MAHOMET — If you've driven past the Museum of the Grand Prairie on Illinois 47 recently, you might have noticed construction crews at work.
The facility, formerly known as the Early American Museum, is undergoing a $1 million, 4,500-square-foot expansion that will provide classroom space, collection storage, new restrooms and plenty of opportunities for staff and educators. It'll also allow the 44-year-old museum to meet the needs of today's visitors.
"This is really bringing us up to this century," director Cheryl Kennedy said as she looked around the construction site recently.
But right now, contractors and museum staff alike are crossing their fingers that the weather holds.
December's unusual, unseasonable weather—and the short windows of time between bouts of rain and snow — has kept crews from pouring concrete for the addition's floor.
Right now, sewer and electrical work is being completed in anticipation of finally pouring the floor at the end of next week—if the weather holds.
Kennedy estimated that the addition probably won't be finished until early June, rather than the April or May opening that was originally scheduled.
The museum is closed in January and February each year before opening for the season on March 1. Annually, the museum hosts 4,000 schoolchildren for its popular educational programs.
"We desperately needed some extra space," Kennedy said, pointing out that museum visitors couldn't browse the exhibits if there was an educational program going on because schoolchildren were seated on the floors.
When the museum opened its doors in 1968, she said, museums were regarded as a place for visitors to view artifacts in a more passive way. But during the intervening decades, the concept of museums has expanded to include hands-on, interactive educational programs — something that the current facility wasn't equipped to handle.

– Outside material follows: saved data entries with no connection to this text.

Computed values

Within r2SCAN+rVV10, the 180° domain wall on (110) in polar orthorhombic (Pca21) Hf0.5Zr0.5O2 (with the tetragonal pattern reversed and the polar layers in register, cations ordered in planes that alternate along a) (remark: not checked against measurements) is found to have a domain wall formation energy per unit area of 146.1 mJ/m², a collective domain-wall motion barrier (one step, O crossing the cation plane) of 63.9 mJ/m², a wall polarization change ΔP, with oxygen crossing the cation layer of 134.2 μC/cm2 and an expansion normal to the domain wall of -7 pm.
Within PBEsol, a 180° ferroelectric domain wall lying in the (11-20) plane of wurtzite GaN ((11-20) armchair IDB, ε_xx = ε_yy = -1% with z ∥ c) (remark: not checked against measurements) is found to have a domain wall formation energy per unit area of 395.2 mJ/m², an activation energy per unit area for moving the entire domain wall one step of 329.5 mJ/m² and a ΔP (across the wall) of 275.6 μC/cm2.
the 180° domain wall on (010) in polar orthorhombic (Pca21) HfO2 (with the tetragonal pattern reversed and the polar layers shifted by half a cell, at -3% biaxial strain across the polar axis) was studied in PBEsol (remark: not checked against measurements), where its domain wall formation energy per unit area equals 287.1 mJ/m², its energy barrier for collective wall migration by one step (O remains in its cation tetrahedron) equals 384.3 mJ/m² and its polarization step across the wall, oxygen staying in its cation tetrahedron equals 127.2 μC/cm2.
Within r2SCAN, the 180° domain wall on (010) in polar orthorhombic (Pca21) ZrO2 (with the tetragonal pattern reversed and the polar layers shifted by half a cell, strained across the polar axis by 0% along a and -3% along b) (remark: not checked against measurements) is found to have a domain wall formation energy per unit area of 285.9 mJ/m², an energy barrier for collective wall migration by one step (O remains in its cation tetrahedron) of 423.0 mJ/m² and a polarization step across the wall, oxygen staying in its cation tetrahedron of 116.6 μC/cm2.
the 180° domain wall on (21-30) in wurtzite AlN (an IDB* with a kink every 2½ cells, whose step moves those kinks, at -3% biaxial strain across the polar axis) was studied in r2SCAN+rVV10 (remark: not checked against measurements), where its domain wall formation energy per unit area equals 335.9 mJ/m², its activation energy per unit area for moving the entire domain wall one step equals 274.8 mJ/m², its E_c for barrierless motion of the whole domain wall (0 K) equals 34 MV/cm and its ΔP (across the wall) equals 299.5 μC/cm2.
Within LDA on r2SCAN+rVV10 geometries, a 180° ferroelectric domain wall lying in the (11-20) plane of wurtzite ZnSe ((11-20) armchair IDB, ε_xx = ε_yy = -3% with z ∥ c) (remark: not checked against measurements) is found to have a domain wall formation energy per unit area of 229 mJ/m² and an activation energy per unit area for moving the entire domain wall one step of 167.4 mJ/m².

Computed values

| Compound | Space group | System | Method | Remark | Result |
|---|---|---|---|---|---|
| PtSeTe | P3m1 | (11-20) surface, 7.8 Å film | DFT (PBEsol) | - | work function 5.06 eV |
| zinc-blende GeSn | - | - | DFT (r2SCAN) | - | formation energy 0.03 eV/atom |
| NaO2Sc | R-3m | Zn substituting for Na, under +4.5% of biaxial strain in the (0001) plane, 1 in 7 | DFT (PBE) | - | net spin moment of the cell 0.926 μB; largest spin moment on one atom 0.324 μB |
| thortveitite-type Mg2As2O7 | C2/m | (110) surface, 10.2 Å film | DFT (PBEsol) | - | mean distance to the nearest neighbour 1.751 Å; distance between the film's outermost nuclei 9.493 Å; shortest distance between two atoms 1.674 Å |
| GeNiPdSi | P21/m | (010) facet, 6.9 Å film | DFT-LDA | doubtful: it includes the strain energy of another functional's geometry | surface energy 1.85 J/m2 |
| K5Cl3Br2 | R-3m | (11-20) surface, 4.5 Å film | DFT (PBEsol) | - | calculated smallest direct gap 4.369 eV |
| A15 Nb3Ge | Pm-3n | - | DFT (PBE) | doubtful | density of states within about 0.4 eV of the Fermi level 1.042 states/eV per atom |
| CsVBr3 | P63/mmc | (11-20) surface, 7.5 Å film | DFT (PBEsol) | not the ground state | magnetic moment 0.60 μB/atom |
| CuGaSSe | P3m1 | - | PET-MAD-S 1.6 (machine-learned potential) | - | bulk modulus 69 GPa |
| MoSeTe | C2/m | 2D sheet, 1 layer | HSE06@PBE | - | electron affinity 3.50 eV |
| Au2InSc | - | thin (110)-oriented layer, about 7 Å thick, with Ag for the outermost Au | DFT-LDA | - | work function 4.48 eV |
| AgAu2Sn | Cmcm | (001) facet, 9.9 Å film | DFT (PBEsol) | - | work function 4.67 eV |
| Al2In4PSb5 | P3m1 | neutral Al-on-In antisite defect (site 1 of 4), 36-atom cell, from the pure elements | revTPSS | doubtful: it includes the strain energy of another functional's geometry | formation energy -0.44 eV |
| Mg5S3Se2 | R3m | (11-20) facet, 6.2 Å film | PBE+D3(BJ) | - | ionization potential 5.90 eV |
| As2Mn2Sr | P-3m1 | neutral As-on-Mn antisite defect, under -1.6% of biaxial strain in the (0001) plane (on the ordered crystal's own axes), 30-atom cell | DFT-LDA | - | density of states within about 0.4 eV of the Fermi level 0.387 states/eV per atom; spin polarisation near the Fermi level -13.36 %; net spin moment of the cell 3.244 μB; largest spin moment on one atom 3.705 μB |
| CWZr | P3m1 | (11-20) facet, 7.8 Å film | DFT (PBE) | - | density of states within about 0.2 eV of the Fermi level 0.692 states/eV per atom |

compound	symmetry	system	method	result
Ca2LaRuO6	R-3	-	PBE	largest single-site spin moment (m_max) 1.559 μB
CdZn4S4Se	R3m	+1.5% biaxial strain in the (0001) plane	PBE	m_h* (harmonic average over directions) 0.342 m_e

"Over the years, we've grown significantly in the ways we serve our audiences," Kennedy said.
Plus, restroom facilities were severely limited, meaning that school or senior citizen tour groups spent a great deal of time waiting in line to use them.
The expansion will also connect the main building with the office annex and greatly increase the amount of space for storage of the museum's collections. In addition, a fire-suppression system will be installed in the main building and annex.
Exterior doors will lead to a new garden area, the setting for the museum's Second Sunday concerts during the warmer months.
"We've almost created a band shell here," Kennedy said, pointing out how the addition's wall will shield performers and audiences from the traffic on Illinois 47. The focal points of the outdoor area will be a large oak and a magnolia tree, beckoning visitors down a path toward the greenhouse area and discovery garden.
The Museum of the Grand Prairie got a $500,000 grant from the state for the project, with the remainder provided by fundraising and capital funds.
The museum announced its name change in early 2010. But it's more than just a shift in terminology; Kennedy said that it reflects a broader focus on both the natural and cultural history of life on the Illinois prairies.
The museum's long-term plan includes another future addition, this one to the north. But that's a long way off, Kennedy said, and the current expansion "satisfies an immediate need."
Johnston Contractors of Bloomington is heading up the project. Plans had originally called for construction to begin in September, but crews quickly hit some long-forgotten water pipes. The resulting repairs set the process back a month.
Kennedy said that the contractors have been very accommodating to the needs of the museum and its educational programs — some of which still go on during the offseason.
She hopes that everything will be finished in time for students to use the classroom facilities in fall 2012. In the meantime, she's excited about the opportunities inherent in the new space.
"We're still working to find out all the different possibilities that the building can provide," she said.
A version of this story appeared in print Jan. 15.